In applying the above principles, HHJ Hess concluded that both of the family loans were at the soft end of the scale. In the case of the debt owed by the wife to her father, HHJ Hess found that it was unlikely the wife would be required to make any repayment, particularly as she had forgotten about the loan until January 2022. Regarding the husband’s debt, his mother was also unlikely to ever demand repayment and it was regarded by them as an advance on the husband’s inheritance.

Further, HHJ Hess found:

“Having heard and read the evidence I am satisfied on a balance of probabilities that the husband’s primary motivation in making the payment of £150,000 to his mother in June 2020 was because he was concerned that the wife would share half of it if he did not do this. I do not accept that he had any significant sense of an obligation to make the payment at this point, either legally or morally.

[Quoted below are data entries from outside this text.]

Relaxed structures: Pd3Sn

Biaxial strain was applied to Pd3Sn in the (111) plane. Positive strain is tensile. The atoms and the rest of the lattice relaxed, so that the only stress is the imposed one.

Pd3Sn (Pm-3m), -1.5% biaxial strain in the (111) plane, relaxed in SG4 (VASP):
{"group": "R-3m", "cell": {"a": 5.534, "c": 6.968}, "sites": [["Pd", "9e", 0, 0.5, 0], ["Sn", "3a", 0, 0, 0]]}

Pd3Sn (Pm-3m), -1.5% biaxial strain in the (111) plane, relaxed in HSE06 (VASP):
{"group": "R-3m", "cell": {"a": 5.579, "c": 7.027}, "sites": [["Pd", "9e", 0, 0.5, 0], ["Sn", "3a", 0, 0, 0]]}

Pd3Sn (Pm-3m), -0.75% biaxial strain in the (111) plane, relaxed in r2SCAN (our DFT code):
{"group": "R-3m", "cell": {"a": 5.616, "c": 6.977}, "sites": [["Pd", "9e", 0, 0.5, 0], ["Sn", "3a", 0, 0, 0]]}

Pd3Sn (Pm-3m), -0.75% biaxial strain in the (111) plane, relaxed in PBEsol (VASP):
{"group": "R-3m", "cell": {"a": 5.579, "c": 6.93}, "sites": [["Pd", "9e", 0, 0.5, 0], ["Sn", "3a", 0, 0, 0]]}

Pd3Sn (Pm-3m), -0.75% biaxial strain in the (111) plane, relaxed in SG4 (VASP):
{"group": "R-3m", "cell": {"a": 5.576, "c": 6.925}, "sites": [["Pd", "9e", 0, 0.5, 0], ["Sn", "3a", 0, 0, 0]]}

Pd3Sn (Pm-3m), -0.75% biaxial strain in the (111) plane, relaxed in LDA (our DFT code):
{"group": "R-3m", "cell": {"a": 5.528, "c": 6.867}, "sites": [["Pd", "9e", 0, 0.5, 0], ["Sn", "3a", 0, 0, 0]]}

Pd3Sn (Pm-3m), -0.75% biaxial strain in the (111) plane, relaxed in HSE06 (VASP):
{"group": "R-3m", "cell": {"a": 5.622, "c": 6.983}, "sites": [["Pd", "9e", 0, 0.5, 0], ["Sn", "3a", 0, 0, 0]]}

Pd3Sn (Pm-3m), +0.75% biaxial strain in the (111) plane, relaxed in r2SCAN (our DFT code):
{"group": "R-3m", "cell": {"a": 5.701, "c": 6.884}, "sites": [["Pd", "9e", 0, 0.5, 0], ["Sn", "3a", 0, 0, 0]]}

Pd3Sn (Pm-3m), +0.75% biaxial strain in the (111) plane, relaxed in PBEsol (VASP):
{"group": "R-3m", "cell": {"a": 5.663, "c": 6.84}, "sites": [["Pd", "9e", 0, 0.5, 0], ["Sn", "3a", 0, 0, 0]]}

Pd3Sn (Pm-3m), +0.75% biaxial strain in the (111) plane, relaxed in SG4 (VASP):
{"group": "R-3m", "cell": {"a": 5.66, "c": 6.837}, "sites": [["Pd", "9e", 0, 0.5, 0], ["Sn", "3a", 0, 0, 0]]}

Pd3Sn (Pm-3m), +0.75% biaxial strain in the (111) plane, relaxed in LDA (our DFT code):
{"group": "R-3m", "cell": {"a": 5.611, "c": 6.777}, "sites": [["Pd", "9e", 0, 0.5, 0], ["Sn", "3a", 0, 0, 0]]}

Pd3Sn (Pm-3m), +0.75% biaxial strain in the (111) plane, relaxed in HSE06 (VASP):
{"group": "R-3m", "cell": {"a": 5.707, "c": 6.89}, "sites": [["Pd", "9e", 0, 0.5, 0], ["Sn", "3a", 0, 0, 0]]}

Pd3Sn (Pm-3m), +1.5% biaxial strain in the (111) plane, relaxed in SG4 (VASP):
{"group": "R-3m", "cell": {"a": 5.702, "c": 6.794}, "sites": [["Pd", "9e", 0, 0.5, 0], ["Sn", "3a", 0, 0, 0]]}

Pd3Sn (Pm-3m), +1.5% biaxial strain in the (111) plane, relaxed in HSE06 (VASP):
{"group": "R-3m", "cell": {"a": 5.749, "c": 6.847}, "sites": [["Pd", "9e", 0, 0.5, 0], ["Sn", "3a", 0, 0, 0]]}

Pd3Sn (Pm-3m), +1.5% biaxial strain in the (111) plane, other dimensions held, relaxed in r2SCAN (our DFT code):
{"group": "R-3m", "cell": {"a": 5.743, "c": 6.93}, "sites": [["Pd", "9e", 0, 0.5, 0], ["Sn", "3a", 0, 0, 0]]}

Pd3Sn (Pm-3m), +1.5% biaxial strain in the (111) plane, other dimensions held, relaxed in PBEsol (VASP):
{"group": "R-3m", "cell": {"a": 5.705, "c": 6.884}, "sites": [["Pd", "9e", 0, 0.5, 0], ["Sn", "3a", 0, 0, 0]]}

Pd3Sn (Pm-3m), +1.5% biaxial strain in the (111) plane, other dimensions held, relaxed in SG4 (VASP):
{"group": "R-3m", "cell": {"a": 5.702, "c": 6.88}, "sites": [["Pd", "9e", 0, 0.5, 0], ["Sn", "3a", 0, 0, 0]]}

Pd3Sn (Pm-3m), +1.5% biaxial strain in the (111) plane, other dimensions held, relaxed in LDA (our DFT code):
{"group": "R-3m", "cell": {"a": 5.653, "c": 6.821}, "sites": [["Pd", "9e", 0, 0.5, 0], ["Sn", "3a", 0, 0, 0]]}

Pd3Sn (Pm-3m), +1.5% biaxial strain in the (111) plane, other dimensions held, relaxed in HSE06 (VASP):
{"group": "R-3m", "cell": {"a": 5.749, "c": 6.937}, "sites": [["Pd", "9e", 0, 0.5, 0], ["Sn", "3a", 0, 0, 0]]}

I do not think it would be right for me to raise the husband’s debt to his mother to hard debt status simply because he has repaid it. To do that would be to reward and encourage manipulative behaviour and would, to my mind, be unfair.

My decision is that both of these debts were very soft and, for me to do fairness between the parties, the consequence of that is that I should not include the wife’s debt to her father on the asset schedule, but should re-credit the £150,000 to the husband’s side of the schedule.”